Re: Carbondata Compacted file is bigger than original files

Posted by Chin Wei Low <lo...@gmail.com>.
Hi Mahesh,

The sample table schema:
create table if not exists test_table (ts bigint, field STRING, tag STRING,
measurement DOUBLE, write_ts bigint)
partitioned by (day bigint)
STORED AS carbondata
TBLPROPERTIES ('SORT_COLUMNS'='field')

Carbon properties:
carbon.compaction.level.threshold=10,6
carbon.enable.auto.load.merge=false

Steps:
1. Using 'load data inpath' to load csv into the table. Each csv has around
1million records.
2. After 10 batches, run compact 'MINOR' on the table.

Regards,
Chin Wei

On Tue, Apr 5, 2022 at 2:55 PM Mahesh Raju Somalaraju <
maheshraju.onos@gmail.com> wrote:

> Hi Chin wei Low,
>
> Normally the compacted folder file size should be the same or less with
> original segment folders.
> I need to understand in which case it will be big.

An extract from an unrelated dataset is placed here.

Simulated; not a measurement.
{"formula": "WPd4Pt4", "space_group": "I4/mmm", "property": "relaxed structure and formation energy", "method": {"name": "r²SCAN", "program": "dft", "known_error": "On alloys and other crystals with few anions or none in our tests, it missed measured formation enthalpies by 0.05 eV per atom and volumes by 1.5% on average. Its competing phases and elements may have used any of our builds. Put on one zero, their energies agreed within 0.13 meV per atom in nine of ten, but about one magnetic run in fifty ended in another state."}, "notes": ["A learned potential took the relaxation's first steps, and DFT finished it. No distortion of lower symmetry was looked for, except any that an order of spins or orbitals brings, so the crystal may be unstable against one.", "The values with spin–orbit coupling rest on a further run, with no atom moved. All the others leave it out.", "The hull is built from a list of measured and predicted phases of these elements, in the same method. Most of those were relaxed by a learned potential and then loosely by DFT, which in a few left the potential's cell as it was.", "In our tests the cohesive energies of 22 transition metals missed by 0.4 eV per atom on average, and a compound carries its elements' errors in proportion.", "The states at the Fermi level are averaged over about 0.1 eV.", "The formation energy is relative to bcc W, fcc Pd (ferromagnetic in r²SCAN, unlike the real metal; the moments lower that metal by about 10 meV per Pd atom) and fcc Pt.", "Our list of phases has no other structure of this formula, so none was compared."], "structure": {"cell": {"a": 8.328, "c": 3.916}, "sites": [["W", "2a", 0, 0, 0], ["Pd", "8i", 0.3292, 0, 0], ["Pt", "8h", 0.3384, 0.3384, 0]], "relaxed_in": "r²SCAN", "before_relaxation": {"source": "a calculated one from the Alexandria database", "space_group": "I4/mmm", "cell": {"a": 8.399, "c": 3.95}, "sites": [["W", "2a", 0, 0, 0], ["Pd", "8i", 0.329, 0, 0], ["Pt", "8h", 0.3385, 0.3385, 0]]}}, "values": {"formation_energy_eV_per_atom": -0.179, "energy_above_hull_meV_per_atom": 0, "cohesive_energy_eV_per_atom": 5.41, "band_gap_eV": 0.0, "states_at_fermi_level_per_eV_per_atom": 0.94, "unenhanced_sommerfeld_coefficient_mJ_per_K2_per_mol_of_atoms": 2.22, "density_g_per_cm3": 16.99, "volume_Å3_per_atom": 15.09, "magnetic_order": "none", "formation_energy_with_spin_orbit_eV_per_atom": -0.169, "band_gap_with_spin_orbit_eV": 0.0, "states_at_fermi_level_with_spin_orbit_per_eV_per_atom": 0.91, "dimensions_of_bonding": 3, "is_polar": false, "nearest_neighbours_Å": {"Pt–Pt": 2.69, "W–Pt": 2.73, "W–Pd": 2.74}, "neighbours": {"W": "8 Pt at 2.73 Å and 4 Pd at 2.74 Å [cuboctahedron]", "Pd": "1 W at 2.74 Å, 6 Pt (4 at 2.76 and 2 at 2.82 Å) and 5 Pd (4 at 2.81 and 1 at 2.85 Å) [cuboctahedron]", "Pt": "4 Pt (2 at 2.69 and 2 at 2.86 Å), 2 W at 2.73 Å and 6 Pd (4 at 2.76 and 2 at 2.82 Å) [cuboctahedron]"}, "shortest_distances_of_other_pairs_Å": {"W–W": 3.92}, "lowest_mixture_of_other_formulas": [{"formula": "WPd5Pt6", "space_group": "Immm", "share_of_atoms": 0.485, "formation_energy_eV_per_atom": -0.165, "structure_is_by_analogy": true}, {"formula": "WPd6Pt2", "space_group": "C2/m", "share_of_atoms": 0.364, "formation_energy_eV_per_atom": -0.153, "structure_is_from": "Alexandria"}, {"formula": "WPt4", "space_group": "I4/m", "share_of_atoms": 0.151, "formation_energy_eV_per_atom": -0.276, "structure_is_by_analogy": true}], "energy_above_that_mixture_meV_per_atom": -1}, "notes_on_the_results": {"notes": ["The relaxed crystal is itself among the listed phases, one from Alexandria.", "No lower state came from starting with parallel or opposed spins."]}, "run_times": {"relaxation_and_ground_state": ["The learned potential PET-MAD, first guess at the structure, which DFT may not use (9 atoms): 13 s on 4 vCPUs (AMD EPYC).", "r²SCAN single point, 12 runs (9 atoms): from 10 s (320 k-points, light settings) to 34 s (320 k-points, spin-polarised, light settings) on 4 vCPUs (AMD EPYC), summing to 3.4 min.", "r²SCAN single point, 6 runs (spin-polarised, light settings): from 10 s (18 atoms, 160 k-points) to 34 s (18 atoms, 180 k-points) on 16 vCPUs, summing to 96 s.", "r²SCAN relaxation (9 atoms, 320 k-points, 5 steps): 19 s on 4 vCPUs (AMD EPYC).", "r²SCAN single point with band energies (9 atoms, 320 k-points, bands at 159 k-points): 9 s on 16 vCPUs (AMD EPYC).", "r²SCAN single point with density of states (9 atoms, 192 k-points, 1,536-point k-mesh for the density of states): 24 s on 4 vCPUs (AMD EPYC).", "r²SCAN+SOC single point with density of states (9 atoms, 192 k-points, 1,536-point k-mesh for the density of states): 26 s on 16 vCPUs (AMD EPYC).", "Together these used 52 vCPU-minutes."]}}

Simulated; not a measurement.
{"formula": "Sc8Fe2In", "space_group": "Imm2", "property": "relaxed structure and formation energy", "method": {"name": "r²SCAN", "program": "dft", "known_error": "On magnetic metals in our tests, it missed measured formation enthalpies by 0.08 eV per atom and volumes by 2% on average. Its competing phases and elements may have used any of our builds. Put on one zero, their energies agreed within 0.13 meV per atom in nine of ten, but about one magnetic run in fifty ended in another state."}, "notes": ["A learned potential took the relaxation's first steps, and DFT finished it. No distortion of lower symmetry was looked for, except any that an order of spins or orbitals brings, so the crystal may be unstable against one.", "The hull is built from a list of measured and predicted phases of these elements, in the same method. Most of those were relaxed by a learned potential and then loosely by DFT, which in a few left the potential's cell as it was.", "In our tests the cohesive energies of 22 transition metals missed by 0.4 eV per atom on average, and a compound carries its elements' errors in proportion.", "The states at the Fermi level are averaged over about 0.1 eV.", "A label such as Sc1 counts that element's sites, in the structure's order.", "The formation energy is relative to hcp Sc (ferromagnetic in r²SCAN, unlike the real metal; the moments lower that metal by about 40 meV per Sc atom), ferromagnetic bcc Fe and tetragonal In.", "Our list of phases has no other structure of this formula, so none was compared.", "r²SCAN puts the magnetic metals Cr, Fe and Co too low in energy beside many of their compounds, so one that has been made can seem unstable, most of all where that element is among its competing phases. In our tests, the formation energies of CoSb, Co₂P, Zr₂Co, HfCo₂, FeGe, FeSi and Cr₃Si lay about 0.1 to 0.2 eV per atom above measured ones, but those of Pt's alloys with Cr or Fe (CrPt₃, FePt, FePt₃ and Fe₃Pt) lay about as far below.", "r²SCAN can give a metal moments that are too large, or that the real one lacks, and can choose the wrong order."], "caution": "Some of these results are doubtful; see the notes after them.", "values": {"formation_energy_eV_per_atom": -0.074, "energy_above_hull_meV_per_atom": 109, "cohesive_energy_eV_per_atom": 4.07, "band_gap_eV": 0.0, "states_at_fermi_level_per_eV_per_atom": 0.79, "unenhanced_sommerfeld_coefficient_mJ_per_K2_per_mol_of_atoms": 1.87, "density_g_per_cm3": 4.17, "volume_Å3_per_atom": 21.21, "magnetic_order": "antiferromagnetic", "kind_of_order_is_decided_in_this_method": true, "net_moment_μB_per_formula_unit": 0.0, "dimensions_of_bonding": 3, "is_polar": true, "nearest_neighbours_Å": {"Sc–Fe": 2.55, "Sc–In": 2.86}, "neighbours": {"Sc1": "1 In at 2.86 Å, 10 Sc at 2.98 to 3.55 Å and 4 Fe at 3.48 Å", "Sc2": "2 Fe at 2.70 Å (128° apart), 8 Sc (2 at 2.98, 2 at 3.30 and 4 at 3.55 Å) and 2 In at 3.12 Å", "Sc3": "3 Fe (1 at 2.84 and 2 at 2.99 Å), 1 In at 2.89 Å and 10 Sc at 3.03 to 3.55 Å", "Sc4": "3 Fe (1 at 2.71 and 2 at 2.83 Å) and 8 Sc at 3.03 to 3.53 Å", "Sc5": "1 Fe at 2.55 Å, 10 Sc at 3.05 to 3.55 Å and 2 In at 3.10 Å", "Fe": "10 Sc (8 at 2.55 to 2.99 and 2 at 3.48 Å)", "In": "9 Sc at 2.86 to 3.12 Å"}, "lowest_mixture_of_other_formulas": [{"formula": "Sc3In", "space_group": "P6_3/mmc", "share_of_atoms": 0.364, "formation_energy_eV_per_atom": -0.382, "structure_is_from": "the Materials Project"}, {"formula": "Sc", "share_of_atoms": 0.364}, {"formula": "ScFe2", "space_group": "Fd-3m", "share_of_atoms": 0.273, "formation_energy_eV_per_atom": -0.164, "structure_is_from": "the Materials Project"}], "energy_above_that_mixture_meV_per_atom": 109}, "structure": {"cell": {"a": 4.903, "b": 14.682, "c": 6.481}, "sites": [["Sc", "2a", 0, 0, 0], ["Sc", "2b", 0, 0.5, 0.2392], ["Sc", "4d", 0, 0.1716, 0.6587], ["Sc", "4d", 0, 0.208, 0.1208], ["Sc", "4d", 0, 0.3863, 0.8001], ["Fe", "4d", 0, 0.3348, 0.4236], ["In", "2a", 0, 0, 0.4418]], "relaxed_in": "r²SCAN", "before_relaxation": {"source": "a calculated one from the Alexandria database", "space_group": "Imm2", "cell": {"a": 4.93, "b": 14.583, "c": 6.338}, "sites": [["Sc", "2a", 0, 0, 0], ["Sc", "2b", 0, 0.5, 0.2459], ["Sc", "4d", 0, 0.1734, 0.6564], ["Sc", "4d", 0, 0.2104, 0.1218], ["Sc", "4d", 0, 0.3875, 0.7857], ["Fe", "4d", 0, 0.331, 0.4233], ["In", "2a", 0, 0, 0.4466]]}}, "notes_on_the_results": {"notes": ["In its magnetic order, a distortion shifts atoms by up to 0.08 Å, which is averaged out in the structure that is given."]}, "run_times": {"relaxation_and_ground_state": ["The learned potential PET-OMat, first guess at the structure, which DFT may not use (11 atoms): 9 s on 4 vCPUs (AMD EPYC).", "r²SCAN single point, 2 runs (11 atoms): 20 s (200 k-points, light settings) and 33 s (48 k-points, spin-polarised) on 4 vCPUs (AMD EPYC).", "r²SCAN single point, 20 runs (spin-polarised): from 15 s (11 atoms, 200 k-points, light settings) to 2.0 min (22 atoms, 192 k-points) on 16 vCPUs (AMD EPYC), summing to 15 min.", "r²SCAN relaxation, 3 runs (spin-polarised): from 41 s (11 atoms, 200 k-points, 6 steps) to 2.6 min (22 atoms, 96 k-points, 6 steps) on 16 vCPUs (AMD EPYC), summing to 4.2 min.", "r²SCAN single point, 2 runs (11 atoms, spin-polarised, light settings): 39 s (200 k-points) and 54 s (240 k-points) on 16 vCPUs (AMD EPYC).", "r²SCAN single point with band energies (22 atoms, 192 k-points, bands at 150 k-points, spin-polarised): 3.8 min on 16 vCPUs (AMD EPYC).", "Together these used 6.6 vCPU-hours."]}}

Can you please provide
> the scenario steps which you are executing so that i can execute and check
> it.
> 1) create table with properties
> 2) data load
>
> Reference:
>
> https://github.com/apache/carbondata/blob/master/docs/ddl-of-carbondata.md#table-compaction-configuration
>
> https://github.com/apache/carbondata/blob/master/docs/dml-of-carbondata.md#compaction
>
>
> Thanks & Regards
> -Mahesh Raju S
> (github id: maheshrajus)
>
> On Mon, Mar 28, 2022 at 3:21 PM Chin Wei Low <lo...@gmail.com> wrote:
>
> > Hi Community,
> >
> > When I run compact 'MINOR' on a table, the compacted files (those with
> .1)
> > are bigger than the total size of the original carbondata files. How can
> I
> > check why this happened? Anyone knows what is happening?
> >
> > Regards,
> > Chin Wei
> >
>